This has become my favourite all time read, given the space of time it covers from 1922 up to the 1950’s. It’s so well written. The Count (who just wraps you round his finger) is just the supreme gentleman, and the picture in the back of the book just puts me in the mind of how he should be. He was a thoughtful, caring person who was denied his freedom and kept under house arrest in a hotel for over 30 years. Even under these circumstances, he stretched his thoughts to do what he could to help others. The final chapters left me reeling – it was so practical that he and Sophia came to the happy conclusion they deserved.
The book group recently read a classic children’s book of their own choice …The title draws you in. This takes you to places not dreamed of, with Elves,Tree Creatures who only appear at night, and Svarts with eyes that cannot bear light. The adventures that engulf Colin and Susan take them beyond mortal earth into the dark underworld, not knowing which path to take and how to escape the pitfalls around each corner. Cadollin, the wizard they met up with, warned them of the dangers ahead, but can his help bring them safely back to their Aunt and Uncle’s home?
This is the first in a quartet featuring D I Jimmy Perez.
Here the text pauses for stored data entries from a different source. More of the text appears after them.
Simulation summary

compound & space group & method & result & experimental value \\
\hline
perovskite CaO₃Rh & - & r²SCAN & calculated density 5.63 g/cm3; ΔE vs. competing phases 25 meV/atom; cohesive energy per atom 5.10 eV atom⁻¹; N(EF) 0.35 per eV per atom & - \\
ScIn2 & Cmmm & r²SCAN & calculated density 6.73 g/cm3; ΔE vs. competing phases -18 meV/atom; cohesive energy per atom 3.41 eV atom⁻¹; N(EF) 0.45 per eV per atom & - \\
rhodium silicide (Rh₂Si) & Pnma & r2SCAN+rVV10 & mean atomic volume 13 Å³/atom & - \\
strontium titanium oxide (Sr₂Ti₃O₈) & Cmm2 & r2SCANh & mean atomic volume 12 Å³/atom & - \\
rock-salt ThN & Fm-3m & r²SCAN & calculated density 11.83 g/cm3; cohesive energy per atom 7.08 eV atom⁻¹; N(EF) 0.509 per eV per atom & density = 11.9 g/cm³, cohesive energy = 1426 kJ/mol (heats of formation) \\
Fe₅Ga intermetallic & Cmmm & r2SCAN+DMFT at 600 K with a fixed double counting, paramagnetic, with an assumed rate for phonons & ρ (paramagnetic, DMFT, T = 600 K) 115 micro-ohm cm; S(600 K) from paramagnetic DMFT 6 μV K⁻¹ & - \\
Ca3Ga4O9 & Cmm2 & HSE & calculated energy gap 4.4 eV & - \\
silver platinum selenide (AgPt₂Se₃) & P3̄m1 & G0W0@r2SCAN (with r2SCAN's spin-orbit coupling added) & calculated min. direct gap (G0W0, incl. SOC) 0.38 eV; calculated G₀W₀+SOC gap difference Eg(direct) − Eg(fundamental) 0.18 eV & - \\
LiTaNb₂ intermetallic & Cmmm & Meep, on r2SCAN & dense-line contrast of the mask 91.4 %; mask-induced best-focus difference between two pitches 11.4 nm & - \\
Ag2ZnSiSe3S & Cm & perturbation theory (r2SCAN) & optical dielectric constant (AMSET input) 6.8 & - \\
rubidium zinc arsenide (Rb₂Zn₅As₄) & Cmcm & Boltzmann equation in r2SCAN+rVV10 & coherence fraction κC/(κP + κC) at room temperature in vdW-corrected r2SCAN 16.41 %; ratio of maximum to minimum directional lattice thermal conductivity at room temperature from the Boltzmann transport equation with the r2SCAN functional 1.42; r2SCAN BTE phonon thermal conductivity κph in the direction of poorest heat conduction at room temperature 1.33 W/mK; mean phonon Γ/ω (r2SCAN+vdW, 300 K) 4.2 %; average lattice thermal conductivity at room temperature from the Boltzmann transport equation with r2SCAN 1.69 W/mK & - \\
scandium zirconium oxide (Sc₂ZrO₅) & Pnma & r²SCAN & LTC in the direction of easiest heat flow at room temperature from the phonon Boltzmann equation at the r2SCAN level 2.78 W/mK & - \\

He’s rather a reluctant investigator, unearthing information that locals would prefer to remain hidden.
It’s set in the Shetlands and gives some familiar glimpses of life in a small Island community. There’s a kind of hierarchy depending on how long you’ve lived there, and open secrets that are never discussed.
There’s an interesting insight into life in a bird observatory on the Island, and Ann Cleeves captures the sometimes claustrophobic and isolating nature of an enclosed community.
The icy cold of New Year’s Eve adds to the atmosphere when a young girl is found strangled. The reclusive Magnus Tait is the local scapegoat, but D I Perez is not so sure…
Eleanor Oliphant is Completely Fine is a debut novel by Gail Honeyman that went on to win a Costa award and has just been crowned Book of the Year at the British Book Awards.
Eleanor is an outsider who relies upon ritual to get her through. She wears the same clothes to work every day, eats the same meals… and buys two bottles of vodka to stave off the loneliness of the weekends.
One small act of kindness shatters her routines, and gives her the courage to face the darkness of her past. But this is far from being a dark read. It’s laugh out loud funny in places, touching and has a real feel good factor. Highly recommended!